THE British Grand Prix this weekend has me thinking in motor racing analogies as the financial markets apply the brakes to one of the speediest equity rallies of this generation. As the end of the second quarter approaches, the chicane of thin summertime volumes and quiet corporate activity means we’re unlikely to accelerate into the black until September for the push towards the home straight.
That said, it’s not just a “racing line” that’s slowing the equities pace: investors are looking at the global engine and wonder if it can continue to fire on all cylinders now that around $25 trillion worth of stimulus and bank rescue fuel has been pumped in.
A quick glance at the gauges on the dashboard is also reason enough to apply the brakes: government bond yields are rising steadily, either as an act of investor “vigilantism” in protest at state borrowing binges or as evidence that investors are selling the debt and buying riskier assets.
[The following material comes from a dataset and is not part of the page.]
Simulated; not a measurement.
{"formula": "K3Tb3HfS8", "space_group": "R-3m", "property": "refractive index and optical absorption", "method": {"name": "r²SCAN+rVV10 by independent particles, moved to HSE06's gap, without excitons, local fields, phonons or spin–orbit coupling", "program": "our DFT code", "known_error": "We have no test with 4f electrons held in the core, and in our tests on 54 other crystals with direct gaps over 1.2 eV, it missed the refractive index measured below the gap by 3% on average."}, "notes": ["The 4f electrons of Tb are held in the core, so every transition from or to them is missing, and the real crystal can absorb light below these onsets.", "The onsets share the error of HSE06's gap. In our tests on six semiconductors with 4f electrons in the core, HSE06's gap was narrower than the measured one, mostly an edge of absorption, by 0.35 eV on average and by up to 0.6.", "The remaining notes are on the crystal's structure and ground state.", "Tb is calculated as trivalent, with its 4f electrons held in the core, so their moment and levels are left out. Its PAW file is pslibrary's, regenerated with an added f projector that was set by agreement with VASP.", "The gap in r²SCAN+rVV10 is usually too narrow, but the 4f levels that are left out, above all Pr's and Tb's, can really lie inside a wide gap, and make the real one narrower still.", "The ground state's values with spin–orbit coupling are our DFT code's without it, plus the changes that VASP finds in r²SCAN, since our DFT code can't add it with our PAW files that hold 4f electrons in the core."], "caution": "Some of these results are doubtful; see the notes after them.", "structure": {"cell": {"a": 7.89, "c": 22.151}, "sites": [["K", "9d", 0.5, 0, 0.5], ["Tb", "9e", 0.5, 0, 0], ["Hf", "3a", 0, 0, 0], ["S", "6c", 0, 0, 0.2651], ["S", "18h", 0.1568, 0.8432, 0.065]], "relaxed_in": "r²SCAN+rVV10", "starting_structure": "a calculated one from the Alexandria database"}, "values": {"refractive_index_at_long_wavelengths": 2.21, "electronic_permittivity": 4.87, "refractive_index_at_589_nm": 2.33, "refractive_index_at_589_nm_by_polarisation": {"across c": 2.39, "along c": 2.19}, "birefringence_at_long_wavelengths": 0.155, "birefringence_at_589_nm": 0.201, "abbe_number": 13, "onset_of_direct_absorption_at_1_per_μm_eV": 3.41, "onset_above_band_gap_eV": 0.58, "onset_of_direct_absorption_at_10_per_μm_eV": 3.77, "direct_absorption_at_589_nm_per_μm": 0, "efficiency_of_an_ideal_solar_cell_0.5_μm_thick_by_direct_absorption_percent": 2.1}, "ground_state": {"method": "r²SCAN+rVV10", "program": "our DFT code", "energy_above_hull_meV_per_atom": 5, "magnetic_order_without_4f_moments": "none"}, "notes_on_the_results": {"notes": ["Every transition is moved up by 0.58 eV, which makes the least direct gap 2.83 eV, as in HSE06. That is also its band gap.", "The transition across r²SCAN+rVV10's least direct gap, at Γ, is weak: its Kane energy 2|p|²/m is 0.03 eV, as a mean over polarisations (0.04 across c and 0.00 along c). That is summed over the 2 transitions within about 0.03 eV of the lowest. The first transition at that point whose mean Kane energy is 1 eV or more lies 0.75 eV higher.", "Direct absorption that is under 1 per μm, but can still matter in a thick piece, begins at the least direct gap of 2.83 eV.", "Some polarisation reaches 1 per μm at 3.34 eV, and at 3.71 eV all of them do, a spread of 0.36 eV. By axis, it is first reached at 3.34 eV across c and 3.71 eV along c.", "Up to 10 eV, the mean ε₂, smoothed by 0.1 eV, has peaks of 7.9 at 4.2 eV and 7.3 at 7.2 eV.", "Sunlight (AM1.5G) offers 2.9 mA/cm² above the band gap of 2.83 eV, of which a film 500 nm thick on a mirror, with no reflection at its front, absorbs 0.9. With only the radiative loss of a perfect absorber with that gap, a film's efficiency would be 2.1%.", "Spin–orbit coupling, which is left out, narrows the least direct gap by an estimated 0.07 eV, and may move the onsets by as much."]}, "run_times": {"this_property": ["Our DFT code, HSE06 single point with band energies (15 atoms, 25 k-points, bands at 3 k-points): 98 s on 16 vCPUs (Intel Xeon).", "Our DFT code, r²SCAN+rVV10 single point with independent-particle optics (15 atoms, 50 k-points, 159 bands, k·p interpolation between the k-points): 1.8 min on 4 vCPUs (Intel Xeon).", "Our DFT code, r²SCAN+rVV10 single point with independent-particle optics (15 atoms, 50 k-points, 1 k-point for the optics, 47 empty bands): 49 s on 4 vCPUs (Intel Xeon).", "Together these used 36 vCPU-minutes."]}}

Whatever the reason, the higher borrowing costs that will soon follow might choke-off any hope of a “v-shaped” economic recovery. And we can’t talk about engines without mentioning oil. Crude prices have smoothly overtaken $70 and now trade about $15 higher than their 200-day average, suggesting the trajectory still favours further advances.
Again, the reasons for the rise are being debated: is oil rising because of the weak US dollar or is it rising because the global demand story is taking a permanent turn for the bullish? Evidence supports both views, with the latter buttressed by the first revision upward in demand by the International Energy Agency in nearly two years.
It’s a tough track to race on, and the fuel in the engine is not what it used to be: securitisation, hedge funds, private equity firms and other members of the “shadow” banking system used to create billions in credit and were effectively the “rocket fuel” to the global economic engine. But even with our foot on the accelerator, we probably won’t reach the speeds we used to top-out at a few years ago.